I did struggle with working out what mA value to aim for and as a result what resistor to use. I couldn’t find any definitive information on how to work this out, until I stumbled upon a thread here in BLF: click.
I used that as the starting point for a rough first estimate. A D4V2 has 8 AUX LEDs per colour, so from that I could estimate the current per individual AUX LED for the D4V2.
The Tri-LED AUX board for the FW3A has 6 LEDs per colour, so I could estimate the equivalent current for an FW3A. Here’s the result:
Colour | D4V2 high (mA) | per AUX LED | FW3A high (mA, estimate) |
---|---|---|---|
Red | 3.00 | 0.38 | 2.25 |
Green | 1.26 | 0.16 | 0.95 |
Blue | 1.35 | 0.17 | 1.01 |
Note that the mixed colours have higher current due to the mixing of multiple RGB LEDs, so only the values for R, G, B can be used further calculations (hence the strike-throughs).
That doesn’t include orange, so I made a guess that, since orange is close to red on the visible light spectrum, I should choose a current value close to, but less than, red.
Hence, I chose 2.20mA as the estimate for my calculations for orange, which lead to a resistor estimate of ~180Ω (Vfwd for the LEDs I sourced is 2.1V). Since personally I think the D4V2 AUX brightness is a little too bright, I chose a 220Ω resistor as the starting point for my FW3A.

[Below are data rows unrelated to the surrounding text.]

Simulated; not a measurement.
{"formula": "La3Ni8In", "space_group": "R3m", "property": "orbital make-up of the electronic states", "method": {"name": "r²SCAN, with Löwdin's projections of the states", "program": "our DFT code", "known_error": "In our tests on 61 crystals, our DFT code and VASP agreed within 0.05 eV on a centre and 1 point on a share nine times in ten, but another choice of orbitals often changes a share by 10 to 60% of itself, and typically moves a centre by 0.1 eV, or by 0.3 for an early metal's d and 0.7 for a metal's p."}, "notes": ["Our DFT code projects the states on free atoms' orbitals, made orthogonal by Löwdin's method, and our own script averages over energy, so counts and shares are approximate.", "A shell's centre is the mean energy of the middle 80% of its filled states, over all its element's atoms, and its marks are the means around their 10% and 90% points. Its count includes its share of the bonds, so a formally empty shell has one too.", "Energies are from the Fermi level, and states are counted down to −12 eV, or −17 for La 5d, In 5s and In 5p. A shell may have gaps between its marks, so its centre is a mean and needn't be a level. Weight in a distant band can pull a mark far out, and the centre too.", "Densities of states are of both spins, and are converged to about 5%, except beside narrow peaks and in dips. Those at the Fermi level are averaged over about 0.1 eV, so beside a steep edge they take in its tail.", "The rest of the states lies in shells that aren't named, such as most elements' outer s, or in no orbital, as between the atoms. Most metals' empty p shells aren't projected on, so their neighbours' counts and shares take in part of that weight.", "The d shell of La is wide enough to take in part of the neighbours' states, so its weight in the filled states and at the Fermi level can be too high.", "The f shell of La is empty in the free atom, so its count is mixed in from other states, and its weight in the filled states and at the Fermi level depends much on the projection.", "These states are calculated without spin–orbit coupling, which would split In 5p."], "structure": {"cell": {"a": 5.089, "c": 25.179}, "sites": [["La", "3a", 0, 0, 0], ["La", "3a", 0, 0, 0.1261], ["La", "3a", 0, 0, 0.5067], ["Ni", "3a", 0, 0, 0.3138], ["Ni", "3a", 0, 0, 0.8146], ["Ni", "9b", 0.1668, 0.8332, 0.9002], ["Ni", "9b", 0.1685, 0.8315, 0.3959], ["In", "3a", 0, 0, 0.6293]], "relaxed_in": "r²SCAN", "starting_structure": "a calculated one from the Alexandria database"}, "values": {"filled_shells": {"La 5d": {"electrons_per_atom": 2.6, "centre_eV": -2.91, "lower_mark_eV": -5.3, "upper_mark_eV": -0.9}, "La 4f": {"electrons_per_atom": 0.3, "centre_eV": -1.88, "lower_mark_eV": -3.4, "upper_mark_eV": -0.6}, "Ni 3d": {"electrons_per_atom": 8.8, "centre_eV": -1.86, "lower_mark_eV": -3.1, "upper_mark_eV": -0.8}, "In 5s": {"electrons_per_atom": 1.2, "centre_eV": -6.09, "lower_mark_eV": -8.4, "upper_mark_eV": -1.7}, "In 5p": {"electrons_per_atom": 2.2, "centre_eV": -3.42, "lower_mark_eV": -8.6, "upper_mark_eV": -0.9}}, "states_at_the_fermi_level_per_eV_per_atom": 0.59, "mean_states_per_eV_per_atom_in_ranges_from_the_fermi_level": {"−1.5 to 0 eV": 1.69, "−0.3 to 0 eV": 0.63, "0 to 0.3 eV": 0.69, "0 to 1.5 eV": 0.63}, "shares_at_the_fermi_level_percent": {"Ni 3d": 57, "La 5d": 18, "In 5p": 7, "La 4f": 3, "the rest": 14}, "states_at_the_fermi_level_per_eV_per_atom_of_its_element": {"La 5d": 0.43, "La 4f": 0.059, "Ni 3d": 0.51, "In 5s": 0.033, "In 5p": 0.51}}, "ground_state": {"method": "r²SCAN", "program": "our DFT code", "energy_above_hull_meV_per_atom": 65, "magnetic_order": "none"}, "notes_on_the_results": {"notes": ["Within 1.5 eV of the Fermi level the density of states, per eV and atom and averaged over about 0.1 eV, is highest (3.86) at −1.20 eV. It stays above half of that from −2.78 to −0.83 eV, which reaches beyond those 1.5 eV. Within 1.5 eV of the Fermi level it is lowest (0.40) at +1.45 eV."]}, "run_times": {"this_property": ["Our DFT code, r²SCAN single point with density of states (12 atoms, 8×8×8 k-mesh, 15×15×15 k-mesh for the density of states): 1.7 min on 16 vCPUs (AMD EPYC)."]}}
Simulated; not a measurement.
{"formula": "Ca2B6O11", "space_group": "P2_1/c", "property": "vacancy", "of": {"defect": "Ca vacancy", "site": ["Ca", "4e", 0.0251, 0.0085, 0.2814], "charge": 0}, "method": {"name": "r²SCAN supercell, relaxed in a fixed cell", "program": "dft", "known_error": "In 25 pure metals the vacancy's energy was 0.3 eV from the measured one on average and up to 1.1 eV off, and five vacancies other than O's in compounds with a gap were 0.2 to 1.1 eV too low; no alloy or metallic compound was checked, and of magnetic compounds only two oxides, whose O vacancies were 0.3 and 0.9 eV too high."}, "notes": ["It is in a supercell of 76 atoms that repeats every 8.6 Å.", "In the compound the chemical potential of Ca is at most its element's, and wherever it is lower, the vacancy costs less by as much.", "Only the neutral defect was calculated, though in a crystal with a gap a charged one may cost less.", "An element's sites are numbered in the order in which the structure lists them.", "The remaining notes are on the crystal's structure and ground state.", "The gap in r²SCAN is typically 20 to 30% too narrow, by our tests."], "caution": "Some of these results are doubtful; see the notes after them.", "values": {"formation_energy_with_its_atom_put_in_its_element_eV": 10.88, "the_same_with_no_atom_moved_eV": 11.69, "element_as": "fcc Ca (space group Fm-3m)", "change_of_net_moment_muB": 2.0}, "structure": {"cell": {"a": 8.568, "b": 10.724, "c": 8.631, "beta": 111.31}, "sites": [["Ca", "4e", 0.0251, 0.0085, 0.2814], ["Ca", "4e", 0.4157, 0.1615, 0.6406], ["B", "4e", 0.0092, 0.2495, 0.9881], ["B", "4e", 0.196, 0.237, 0.3073], ["B", "4e", 0.24, 0.6157, 0.6212], ["B", "4e", 0.2852, 0.6554, 0.1006], ["B", "4e", 0.287, 0.0635, 0.9599], ["B", "4e", 0.4163, 0.08, 0.267], ["O", "4e", 0.0709, 0.1988, 0.1543], ["O", "4e", 0.0803, 0.6527, 0.6261], ["O", "4e", 0.1142, 0.6351, 0.0287], ["O", "4e", 0.1437, 0.195, 0.4448], ["O", "4e", 0.2199, 0.5506, 0.463], ["O", "4e", 0.2239, 0.1241, 0.8075], ["O", "4e", 0.326, 0.5352, 0.7647], ["O", "4e", 0.3458, 0.7264, 0.6376], ["O", "4e", 0.362, 0.1803, 0.3462], ["O", "4e", 0.3983, 0.5582, 0.1378], ["O", "4e", 0.3997, 0.1189, 0.0959]], "relaxed_in": "r²SCAN", "starting_structure": "a calculated one from the Materials Project"}, "ground_state": {"method": "r²SCAN", "program": "dft", "energy_above_hull_meV_per_atom": 0, "magnetic_order": "none"}, "notes_on_the_results": {"notes": ["Of the sites that DFT relaxed, the cheapest is Ca1.", "Relaxing moves the nearest atoms: 8 O by between 0.03 Å inwards and 0.18 Å outwards.", "The crystal's gap in r²SCAN is 6.31 eV, and the vacancy leaves 2.0 empty states about 0.2 eV above the valence band.", "Many real oxides, nitrides and halides trap a hole on one or two anions beside a cation's vacancy, and a functional without exact exchange tends to spread it. So such a vacancy's empty levels may lie much deeper in the gap, and nothing here shows that it is a shallow acceptor.", "A learned potential (PET-OMat) gave DFT its first guesses, and found no other low minimum by pushing the atoms around this vacancy. Eight further starting structures for DFT had a new bond between two of the vacancy's anions. Those gave no clearly lower form. Also relaxed: Ca2 from its first guess, 0.13 eV higher (its largest move is O's 0.24 Å); Ca2 from a starting structure with bonded anions, 0.73 eV higher (its largest move is O's 0.88 Å and its shortest new contact is O–O at 1.49 Å); Ca1 from a starting structure with bonded anions, 1.08 eV higher (its largest move is O's 1.76 Å and its shortest new contact is O–O at 1.44 Å); Ca2 from a starting structure with bonded anions, 1.23 eV higher; Ca1 from a starting structure with bonded anions, 1.36 eV higher; Ca2 from a starting structure with bonded anions, 1.57 eV higher."]}, "run_times": {"this_property": ["The learned potential PET-OMat, relaxations of a supercell with a vacancy (75 atoms, 2 defect positions): 2.4 min on 16 vCPUs (AMD EPYC).", "r²SCAN relaxation in a fixed cell, 16 runs (8 k-points): from 22 s (75 atoms, 6 steps) to 55 s (75 atoms, spin-polarised, 8 steps) on 16 vCPUs (AMD EPYC), summing to 9.8 min.", "r²SCAN single point, 37 runs: from 12 s (76 atoms, 8 k-points) to 65 s (75 atoms, 24 k-points, spin-polarised) on 16 vCPUs, summing to 17 min.", "Together these used 7.8 vCPU-hours.", "Its runs, timed or not, include those on the perfect crystal, but not any shared ones behind its element's energy."]}}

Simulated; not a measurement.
{"formula": "NiRh2F12", "space_group": "P-1", "property": "orbital make-up of the electronic states", "method": {"name": "r²SCAN+U+rVV10 (U = 2.4 eV on Ni), with Löwdin's projections of the states", "program": "our DFT code", "known_error": "In our tests on eleven compounds of Cr to Ni, VASP's U, which acts on other orbitals than our DFT code's, gave the d states 1 to 9 points more of the valence edge, in one made the lowest empty state another band's, and moved the d states' centre up by up to 0.4 eV and the anion's p down by up to 0.6 in the five where those were compared, while another choice of orbitals often changes a share by 10 to 60% of itself."}, "notes": ["Our DFT code projects the states on free atoms' orbitals, made orthogonal by Löwdin's method, and our own script averages over energy, so counts and shares are approximate.", "A shell's centre is the mean energy of the middle 80% of its filled states, over all its element's atoms, and its marks are the means around their 10% and 90% points. Its count includes its share of the bonds, so a formally empty shell has one too.", "What a shell has below the lowest energy that is counted, as in the 2s bands of N, O and F, is left out, so its count can be short.", "Energies are from the valence-band top, and states are counted down to −12 eV. A shell may have gaps between its marks, so its centre is a mean and needn't be a level. Weight in a distant band can pull a mark far out, and the centre too.", "The U lowers the filled states of the shell that it acts on and raises the empty ones, so these figures depend on its size.", "The shares of the highest filled and the lowest empty state are means over any states that are degenerate with them. Those within 0.3 eV can differ, since a flatter band nearby can outweigh that state.", "The rest of the states lies in shells that aren't named, such as most elements' outer s, or in no orbital, as between the atoms. Most metals' empty p shells aren't projected on, so their neighbours' counts and shares take in part of that weight.", "The remaining notes are on the crystal's structure and ground state.", "r²SCAN+U+rVV10 can choose the wrong magnetic order, or give one to a crystal that really has none."], "caution": "The crystal's structure or ground state is in some doubt; see the notes after the results.", "values": {"filled_shells": {"Ni 3d": {"electrons_per_atom": 8.1, "centre_eV": -2.54, "lower_mark_eV": -5.5, "upper_mark_eV": -1.2}, "Rh 4d": {"electrons_per_atom": 6.3, "centre_eV": -4.6, "lower_mark_eV": -7.1, "upper_mark_eV": -0.5}, "F 2p": {"electrons_per_atom": 5.5, "centre_eV": -3.6, "lower_mark_eV": -6.3, "upper_mark_eV": -1.6}}, "shares_within_0.3_eV_of_the_valence_band_top_percent": {"Rh 4d": 51, "F 2p": 46, "Ni 3d": 2, "the rest": 2}, "shares_within_0.3_eV_of_the_conduction_band_bottom_percent": {"Rh 4d": 54, "F 2p": 43, "Ni 3d": 1, "the rest": 1}, "shares_of_the_highest_filled_state_percent": {"Rh 4d": 49, "F 2p": 48, "Ni 3d": 1, "the rest": 2}, "shares_of_the_lowest_empty_state_percent": {"Rh 4d": 56, "F 2p": 43, "the rest": 2}}, "structure": {"cell": {"a": 4.853, "b": 5.304, "c": 8.313, "alpha": 74.29, "beta": 89.48, "gamma": 62.58}, "sites": [["Ni", "1a", 0, 0, 0], ["Rh", "2i", 0.2548, 0.5031, 0.7428], ["F", "2i", 0.0198, 0.2596, 0.1259], ["F", "2i", 0.0341, 0.2587, 0.4409], ["F", "2i", 0.0637, 0.2455, 0.7931], ["F", "2i", 0.4518, 0.7343, 0.7026], ["F", "2i", 0.4648, 0.7445, 0.0526], ["F", "2i", 0.4678, 0.7435, 0.3664]], "relaxed_in": "r²SCAN+U+rVV10 (U = 2.4 eV on Ni)", "starting_structure": "a guess, made by putting other elements into another crystal's structure, and relaxing or resizing it with learned potentials"}, "ground_state": {"method": "r²SCAN+U+rVV10", "program": "our DFT code", "energy_above_hull_meV_per_atom": 0, "magnetic_order": "antiferromagnetic"}, "notes_on_the_results": {"notes": ["The remaining notes are on the crystal's structure and ground state.", "The electrons with a U may settle in several states, and this is the lowest that a search found in this cell.", "The crystal has moments on Rh, which has no U, and in our tests on such compounds the gap in r²SCAN+U+rVV10 was typically a third of HSE06's.", "The ground state leaves out spin–orbit coupling, which is strong on Rh, and can change or remove the moments, and with them the order and any gap."]}, "run_times": {"this_property": ["Our DFT code, r²SCAN+U+rVV10 single point with density of states (30 atoms, 96 k-points, 539-point k-mesh for the density of states, spin-polarised): 4.7 min on 16 vCPUs (AMD EPYC)."]}}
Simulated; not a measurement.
{"formula": "C26H28CoN6O8", "space_group": "P-1", "property": "Bader charges", "method": {"name": "r²SCAN+rVV10, with Bader's analysis of the density", "program": "our DFT code", "known_error": "In our tests on over 100 crystals, our DFT code's and VASP's mean charges of an element differed by 0.01 e in the median, and by about 0.3 e at most, in perchlorates, where our DFT code's match a calculation with all the electrons."}, "notes": ["Sites are numbered by element in the order of the structure's list, and are given only where an element's atoms differ by 0.05 e or more.", "A Bader charge is not an oxidation state: in a salt it's usually smaller, and in an alloy it also counts how the atoms share the space.", "Our own script averages the atoms' charges, and gives any maximum of the density on a bond between two like atoms of a non-metal or metalloid to those atoms.", "The remaining notes are on the crystal's structure and ground state.", "Without a U, the gap in r²SCAN+rVV10 of a compound with moments on an open d shell can be several times too narrow.", "r²SCAN+rVV10 can choose the wrong magnetic order, or give one to a crystal that really has none."], "caution": "The crystal's structure or ground state is in some doubt; see the notes after the results.", "structure": {"cell": {"a": 7.019, "b": 7.554, "c": 12.977, "alpha": 83.83, "beta": 76.97, "gamma": 73.21}, "sites": [["N", "2i", 0.0799, 0.7226, 0.6117], ["N", "2i", 0.1136, 0.7168, 0.9611], ["N", "2i", 0.3818, 0.2791, 0.0795], ["H", "2i", 0.0906, 0.7826, 0.8046], ["H", "2i", 0.1292, 0.4026, 0.3208], ["H", "2i", 0.1073, 0.2899, 0.575], ["H", "2i", 0.1505, 0.6256, 0.1129], ["H", "2i", 0.1771, 0.5895, 0.2839], ["H", "2i", 0.1906, 0.919, 0.1457], ["H", "2i", 0.1835, 0.9514, 0.3726], ["H", "2i", 0.2755, 0.0865, 0.083], ["H", "2i", 0.3125, 0.4786, 0.7406], ["H", "2i", 0.3638, 0.3338, 0.1508], ["H", "2i", 0.3897, 0.3482, 0.4345], ["H", "2i", 0.4562, 0.2379, 0.8714], ["H", "2i", 0.4692, 1.0091, 0.234], ["H", "2i", 0.526, 0.2002, 0.0533], ["Co", "1a", 0, 0, 0], ["C", "2i", 0.1305, 0.1206, 0.7691], ["C", "2i", 0.1556, 0.6756, 0.859], ["C", "2i", 0.1876, 0.5872, 0.0313], ["C", "2i", 0.2161, 0.7561, 0.5523], ["C", "2i", 0.2627, 0.2381, 0.5859], ["C", "2i", 0.2788, 0.5053, 0.824], ["C", "2i", 0.302, 0.1411, 0.6802], ["C", "2i", 0.3116, 0.4115, 0.003], ["C", "2i", 0.3383, 0.8997, 0.3838], ["C", "2i", 0.3591, 0.3721, 0.8961], ["C", "2i", 0.3804, 0.7957, 0.4761], ["C", "2i", 0.4202, 0.2713, 0.5074], ["C", "2i", 0.5023, 0.0694, 0.6935], ["O", "2i", 0.0471, 0.8363, 0.2494], ["O", "2i", 0.1754, 0.0636, 0.8578], ["O", "2i", 0.2407, 0.4571, 0.2915], ["O", "2i", 0.2431, 0.97, 0.0745]], "relaxed_in": "r²SCAN+rVV10", "starting_structure": "a measured one from the Crystallography Open Database"}, "values": {"mean_charges_e": {"N": -1.3, "H": 0.3, "Co": 1.42, "C": 0.32, "O": -1.26}, "charges_of_unlike_sites_e": {"N1": -1.31, "N2": -1.35, "N3": -1.24, "H1": 0.07, "H2": 0.61, "H3": 0.08, "H4": 0.09, "H5": 0.61, "H6": 0.64, "H7": 0.12, "H8": 0.62, "H9": 0.07, "H10": 0.46, "H11": 0.13, "H12": 0.09, "H13": 0.08, "H14": 0.45, "C1": 1.72, "C2": 0.52, "C3": 0.55, "C4": 0.93, "C5": -0.02, "C6": -0.02, "C7": -0.03, "C8": 0.42, "C9": 0.0, "C10": -0.01, "C11": 0.08, "C12": -0.02, "C13": -0.01}, "mean_basin_volumes_Å3": {"N": 16.5, "H": 4.5, "Co": 9.1, "C": 10.2, "O": 17.1}}, "ground_state": {"method": "r²SCAN+rVV10", "program": "our DFT code", "energy_above_hull_meV_per_atom": 176, "magnetic_order": "ferromagnetic", "kind_of_order_is_decided_in_this_method": false}, "notes_on_the_results": {"notes": ["The remaining notes are on the crystal's structure and ground state.", "Its volume ends 6% smaller than in the measured structure from which it began. The calculation leaves out thermal and zero-point expansion.", "The magnetic order is undecided, since the lowest states are too close to rank with confidence. The spins lie 7.0 Å or more apart and hardly couple, so they would be paramagnetic at all but the lowest temperatures."]}, "run_times": {"this_property": ["Our DFT code, r²SCAN+rVV10 single point with Bader charges (69 atoms, 80 k-points, spin-polarised): 5.8 min on 16 vCPUs (Intel Xeon)."]}}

Since the above is not exactly precise, I was expecting that 220Ω would be the starting point and I’d be trying different values above and below that to find the best value. However, I was so pleased with the result with a 220Ω resistor, I stopped with that. So either the above method is genius (in which case, pat myself on the back), or it was a complete coincidence that 220Ω happened to be a good value (in which case, shhh, and don’t mention that 220Ω is the value for red AUX after shuffling the resistors for the Lume1 driver, so 220Ω working well for orange isn’t really a surprise, is it?).